In the Lord of the Rings mythopoeia, Eru is the great divine being (God) who created the world through song. Before time began, he instructed the Ainur (angels) to sing a song together that would glorify him. But one of the Ainur named Melkor decided to sing his own tune, discordant to the one glorifying of Eru. Melkor was forbidden by Eru to sing his own song, but he has been trying to ever since. The enlightened beings of Middle Earth, then, look forward to the day when all is set to right once again and all beings sing Eru's song in harmony.
In our world, what is thought the right song is Melkor's prideful number.
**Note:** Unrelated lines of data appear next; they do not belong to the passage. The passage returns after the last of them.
Computed values

A nearest-neighbor La_{Hf}–S_{O} pair in monoclinic HfO2 was studied in hybrid DFT (HSE06) (remark: the host may rearrange around La_Hf–S_O(+3); a level of La_Hf–S_O may be missing), where its pairing energy (La_{Hf}^{1-} + S_{O}^{4+} -> (La_{Hf}-S_{O})^{3+}, isolated defects minus complex) equals 1.47 eV.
a-InGaZnO4 at a low density of 5.24 g/cm³, Ga atom (bonded to 4 O at 1.82 to 1.86 Å), pristine structure from quench run 7 / r²SCAN (remark: such values missed their lab check; a learned potential made the glass) / nuclear quadrupole coupling constant C_Q of ⁷¹Ga -13.8 MHz / asymmetry parameter η of the electric field gradient tensor 0.64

First-principles data

We ran HSE06 with r²SCAN's spin-orbit shift on a MoSe2/SiH van der Waals heterostructure and found that its computed energy gap of SiH is 2.907 eV and its computed energy gap of MoSe2 is 1.795 eV.
When MoSe2 on WSeTe is calculated with HSE06 with r²SCAN's spin-orbit shift, the computed energy gap of WSeTe is 1.493 eV and the computed energy gap of MoSe2 is 1.795 eV.
We ran HSE06 with r²SCAN's spin-orbit shift on a WS2/MoSeS van der Waals heterostructure and found that its computed energy gap of MoSeS is 1.938 eV and its computed energy gap of WS2 is 2.044 eV.
When In2Se3-oct on ZrSe3 is calculated with HSE06 with r²SCAN's spin-orbit shift (remark: unreliable, as it has next to no gap), the computed energy gap of ZrSe3 is 1.222 eV and the computed energy gap of In2Se3-oct is 1.504 eV.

First-principles data

* SiF2I2/NiSi(111) with mixed Ni/Si termination: detailed balance with unit sticking on r2SCAN+rVV10//rev-vdW-DF2 (remark: the same calculation in rev-vdW-DF2 missed its lab check on binding energies) log10(k_des/s⁻¹) at 200 °C 11.0, log10(k_des/s⁻¹) at 300 °C 12.0, log10(k_des/s⁻¹) at 400 °C 12.6
* CH3CH(CH3)CH3 adsorbed on Al-terminated RuAl(100): detailed balance with unit sticking on optB88-vdW//rev-vdW-DF2 (remark: the same calculation in rev-vdW-DF2 missed its lab check on binding energies) log10(k_des/s⁻¹) at 200 °C 10.7, log10(k_des/s⁻¹) at 300 °C 11.4, log10(k_des/s⁻¹) at 400 °C 11.8
* SiI2 adsorbed on the (131) surface of C54-phase TiSi2 with mixed Si/Ti termination (lattice parameters a < b < c): detailed balance with unit sticking on optB88-vdW//rev-vdW-DF2 (remark: the same calculation in rev-vdW-DF2 missed its lab check on binding energies; some starts fell apart, so it may be short-lived) log10(k_des/s⁻¹) at 200 °C -14.7, log10(k_des/s⁻¹) at 300 °C -9.2, log10(k_des/s⁻¹) at 400 °C -5.3
* MoBr3* on Mo(111): detailed balance with unit sticking on r2SCAN+rVV10//rev-vdW-DF2 (remark: the same calculation in rev-vdW-DF2 missed its lab check on binding energies; some starts fell apart, so it may be short-lived) log10(k_des/s⁻¹) at 200 °C -63.2, log10(k_des/s⁻¹) at 300 °C -49.0, log10(k_des/s⁻¹) at 400 °C -39.1
* CH3OH* on Si-terminated t-WSi2(112): detailed balance with unit sticking on r2SCAN+rVV10//rev-vdW-DF2 (remark: the same calculation in rev-vdW-DF2 missed its lab check on binding energies) log10(k_des/s⁻¹) at 200 °C 7.7, log10(k_des/s⁻¹) at 300 °C 9.1, log10(k_des/s⁻¹) at 400 °C 10.0
* SiHI3 on Ni-terminated δ-Ni2Si(100), axes b < a < c: detailed balance with unit sticking on rev-vdW-DF2 (remark: this method missed its lab check on binding energies; some starts fell apart, so it may be short-lived) log10(k_des/s⁻¹) at 200 °C -8.3, log10(k_des/s⁻¹) at 300 °C -3.9, log10(k_des/s⁻¹) at 400 °C -0.8
* SiCl3F adsorbed on Si-terminated IrSi(011) (axes b < a < c): detailed balance with unit sticking on rev-vdW-DF2 (remark: this method missed its lab check on binding energies) log10(k_des/s⁻¹) at 200 °C 12.2, log10(k_des/s⁻¹) at 300 °C 12.8, log10(k_des/s⁻¹) at 400 °C 13.1
* Al(CH3CH(CH2)CH3)Br2/Al3Sc(111) (Al/Sc-terminated): detailed balance with unit sticking on r2SCAN+rVV10//rev-vdW-DF2 (remark: the same calculation in rev-vdW-DF2 missed its lab check on binding energies) log10(k_des/s⁻¹) at 200 °C -4.6, log10(k_des/s⁻¹) at 300 °C -0.7, log10(k_des/s⁻¹) at 400 °C 2.0
* N2H4* on Ir(211): detailed balance with unit sticking on r2SCAN+rVV10//rev-vdW-DF2 (remark: the same calculation in rev-vdW-DF2 missed its lab check on binding energies) log10(k_des/s⁻¹) at 200 °C -6.9, log10(k_des/s⁻¹) at 300 °C -2.8, log10(k_des/s⁻¹) at 400 °C 0.1
* MoO2Br2 on β-Mo2N(001) with both Mo and N atoms in the terminating layer: detailed balance with unit sticking on r2SCAN+rVV10//rev-vdW-DF2 (remark: the same calculation in rev-vdW-DF2 missed its lab check on binding energies) log10(k_des/s⁻¹) at 200 °C -45.6, log10(k_des/s⁻¹) at 300 °C -34.4, log10(k_des/s⁻¹) at 400 °C -26.6
* RuCl3* on Ru(0001): detailed balance with unit sticking on rev-vdW-DF2 (remark: this method missed its lab check on binding energies; some starts fell apart, so it may be short-lived) log10(k_des/s⁻¹) at 200 °C -37.4, log10(k_des/s⁻¹) at 300 °C -27.8, log10(k_des/s⁻¹) at 400 °C -21.1
* HCN adsorbed on the Al-terminated Al3Ta(110) surface: detailed balance with unit sticking on rev-vdW-DF2 (remark: this method missed its lab check on binding energies) log10(k_des/s⁻¹) at 200 °C 3.3, log10(k_des/s⁻¹) at 300 °C 5.7, log10(k_des/s⁻¹) at 400 °C 7.4
* SiH2F2 adsorbed on Si-terminated PtSi(011) (axes b < a < c): detailed balance with unit sticking on rev-vdW-DF2 (remark: this method missed its lab check on binding energies) log10(k_des/s⁻¹) at 200 °C 13.0, log10(k_des/s⁻¹) at 300 °C 13.3, log10(k_des/s⁻¹) at 400 °C 13.4
* NH3 adsorbed on Rh(211): detailed balance with unit sticking on optB88-vdW//rev-vdW-DF2 (remark: the same calculation in rev-vdW-DF2 missed its lab check on binding energies) log10(k_des/s⁻¹) at 200 °C 3.0, log10(k_des/s⁻¹) at 300 °C 5.0, log10(k_des/s⁻¹) at 400 °C 6.4
* SiClI3 adsorbed on Si-terminated tetragonal MoSi2(112): detailed balance with unit sticking on optB88-vdW//rev-vdW-DF2 (remark: the same calculation in rev-vdW-DF2 missed its lab check on binding energies; an adsorbate has partly split) log10(k_des/s⁻¹) at 200 °C -5.1, log10(k_des/s⁻¹) at 300 °C -1.4, log10(k_des/s⁻¹) at 400 °C 1.1
* I adatom on Co/Si-terminated CoSi(100): detailed balance with unit sticking on RPBE//rev-vdW-DF2 (remark: the same calculation in rev-vdW-DF2 missed its lab check on binding energies) log10(k_des/s⁻¹) at 200 °C -9.0, log10(k_des/s⁻¹) at 300 °C -5.0, log10(k_des/s⁻¹) at 400 °C -2.2
* O2/Ti5Si3(0001) with mixed Si/Ti termination: detailed balance with unit sticking on r2SCAN+rVV10//rev-vdW-DF2 (remark: the same calculation in rev-vdW-DF2 missed its lab check on binding energies; run without spin, with rev-vdW-DF2's change with spin added; the program warned about an electronic state; some starts fell apart, so it may be short-lived) log10(k_des/s⁻¹) at 200 °C -7.0, log10(k_des/s⁻¹) at 300 °C -2.9, log10(k_des/s⁻¹) at 400 °C -0.1
* SiH4* on Co(0001): detailed balance with unit sticking on RPBE//rev-vdW-DF2 (remark: the same calculation in rev-vdW-DF2 missed its lab check on binding energies; some starts fell apart, so it may be short-lived) log10(k_des/s⁻¹) at 200 °C 3.6, log10(k_des/s⁻¹) at 300 °C 5.5, log10(k_des/s⁻¹) at 400 °C 6.8
* Al(C2H5)Cl2/IrAl(110) with mixed Al/Ir termination: detailed balance with unit sticking on RPBE//rev-vdW-DF2 (remark: the same calculation in rev-vdW-DF2 missed its lab check on binding energies) log10(k_des/s⁻¹) at 200 °C 8.9, log10(k_des/s⁻¹) at 300 °C 10.4, log10(k_des/s⁻¹) at 400 °C 11.5
* CO adsorbed on the Si-terminated TaSi2(10-12) surface: detailed balance with unit sticking on optB88-vdW//rev-vdW-DF2 (remark: the same calculation in rev-vdW-DF2 missed its lab check on binding energies) log10(k_des/s⁻¹) at 200 °C 1.7, log10(k_des/s⁻¹) at 300 °C 4.1, log10(k_des/s⁻¹) at 400 °C 5.7
* AlCl2I adsorbed on Al-terminated θ-CuAl2(001): detailed balance with unit sticking on RPBE//rev-vdW-DF2 (remark: the same calculation in rev-vdW-DF2 missed its lab check on binding energies) log10(k_des/s⁻¹) at 200 °C 4.6, log10(k_des/s⁻¹) at 300 °C 6.7, log10(k_des/s⁻¹) at 400 °C 8.1
* SiClI3 adsorbed on the Si-terminated NbSi2(10-12) surface: detailed balance with unit sticking on optB88-vdW//rev-vdW-DF2 (remark: the same calculation in rev-vdW-DF2 missed its lab check on binding energies) log10(k_des/s⁻¹) at 200 °C 8.4, log10(k_des/s⁻¹) at 300 °C 9.8, log10(k_des/s⁻¹) at 400 °C 10.8
* Al(CH3)2Cl adsorbed on Al/Co-terminated CoAl(110): detailed balance with unit sticking on RPBE//rev-vdW-DF2 (remark: the same calculation in rev-vdW-DF2 missed its lab check on binding energies; some starts fell apart, so it may be short-lived) log10(k_des/s⁻¹) at 200 °C 12.2, log10(k_des/s⁻¹) at 300 °C 13.1, log10(k_des/s⁻¹) at 400 °C 13.6
* AlHBr2* on W(110): detailed balance with unit sticking on optB88-vdW//rev-vdW-DF2 (remark: the same calculation in rev-vdW-DF2 missed its lab check on binding energies; some starts fell apart, so it may be short-lived) log10(k_des/s⁻¹) at 200 °C -13.0, log10(k_des/s⁻¹) at 300 °C -7.8, log10(k_des/s⁻¹) at 400 °C -4.2
* CH2NH/RhAl(110) with mixed Al/Rh termination: detailed balance with unit sticking on r2SCAN+rVV10//rev-vdW-DF2 (remark: the same calculation in rev-vdW-DF2 missed its lab check on binding energies) log10(k_des/s⁻¹) at 200 °C 2.2, log10(k_des/s⁻¹) at 300 °C 4.9, log10(k_des/s⁻¹) at 400 °C 6.7
* MoCl3 adsorbed on the Si-terminated Mo5Si3(110) surface: detailed balance with unit sticking on optB88-vdW//rev-vdW-DF2 (remark: the same calculation in rev-vdW-DF2 missed its lab check on binding energies) log10(k_des/s⁻¹) at 200 °C -31.4, log10(k_des/s⁻¹) at 300 °C -22.7, log10(k_des/s⁻¹) at 400 °C -16.7
* Al(CH3CH(CH2)CH3)Cl2/NiAl(110) (Al/Ni-terminated): detailed balance with unit sticking on rev-vdW-DF2 (remark: this method missed its lab check on binding energies) log10(k_des/s⁻¹) at 200 °C -0.4, log10(k_des/s⁻¹) at 300 °C 2.8, log10(k_des/s⁻¹) at 400 °C 5.0
* Zn(C2H5)(acac) adsorbed on Ni(111), acac: acetylacetonate: detailed balance with unit sticking on optB88-vdW//rev-vdW-DF2 (remark: the same calculation in rev-vdW-DF2 missed its lab check on binding energies; some starts fell apart, so it may be short-lived) log10(k_des/s⁻¹) at 200 °C -1.7, log10(k_des/s⁻¹) at 300 °C 1.9, log10(k_des/s⁻¹) at 400 °C 4.5
* N2 adsorbed on an aluminum-terminated γ-TiAl(110) slab: detailed balance with unit sticking on r2SCAN+rVV10//rev-vdW-DF2 (remark: the same calculation in rev-vdW-DF2 missed its lab check on binding energies; the slab's lower magnetic state isn't used) log10(k_des/s⁻¹) at 200 °C 3.8, log10(k_des/s⁻¹) at 300 °C 6.1, log10(k_des/s⁻¹) at 400 °C 7.6
* C2H6/HfN(100) with mixed Hf/N termination: detailed balance with unit sticking on optB88-vdW//rev-vdW-DF2 (remark: the same calculation in rev-vdW-DF2 missed its lab check on binding energies; the program warned about an electronic state) log10(k_des/s⁻¹) at 200 °C 11.2, log10(k_des/s⁻¹) at 300 °C 11.7, log10(k_des/s⁻¹) at 400 °C 12.0
* NH3 adsorbed on Cu(111): detailed balance with unit sticking on rev-vdW-DF2 (remark: this method missed its lab check on binding energies) log10(k_des/s⁻¹) at 200 °C 8.7, log10(k_des/s⁻¹) at 300 °C 9.7, log10(k_des/s⁻¹) at 400 °C 10.4
* AlH(N(CH3)2)2 adsorbed on Al-terminated Al3Ti(110): detailed balance with unit sticking on r2SCAN+rVV10//rev-vdW-DF2 (remark: the same calculation in rev-vdW-DF2 missed its lab check on binding energies) log10(k_des/s⁻¹) at 200 °C -12.1, log10(k_des/s⁻¹) at 300 °C -6.6, log10(k_des/s⁻¹) at 400 °C -2.7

It is an act of holy subversion (thank you, Trevin Wax), then, to sing the song of Light into the pervasive darkness.
Not to mix my cultural touchstones here, but this clip, probably my favorite scene in my favorite movie, is a stirring illustration to me of what holy subversion is like. The occupier Nazis' Melkor-song is overcome by the oppressed Frenchmen's "La Marseillaise."
Stretch out your hand from on high;
rescue me and deliver me from the many waters,
from the hand of foreigners,
whose mouths speak lies
and whose right hand is a right hand of falsehood.
I will sing a new song to you, O God;
upon a ten-stringed harp I will play to you,
who gives victory to kings,
who rescues David his servant from the cruel sword.
Rescue me and deliver me
from the hand of foreigners,
whose mouths speak lies
and whose right hand is a right hand of falsehood.
-- Psalm 144:7-11
Let us outsing the enemy. Our song is truer and better.
3 comments:
Amen
(:-( Video says, "This video is private."
So I went and watched the whole movie (again) on megavideo...love it and you make a very good point Jared.
Ha! Good deal, Chris.
I noticed all the clips I could find of that scene have disabled embedding, so I just edited it to link to one of them.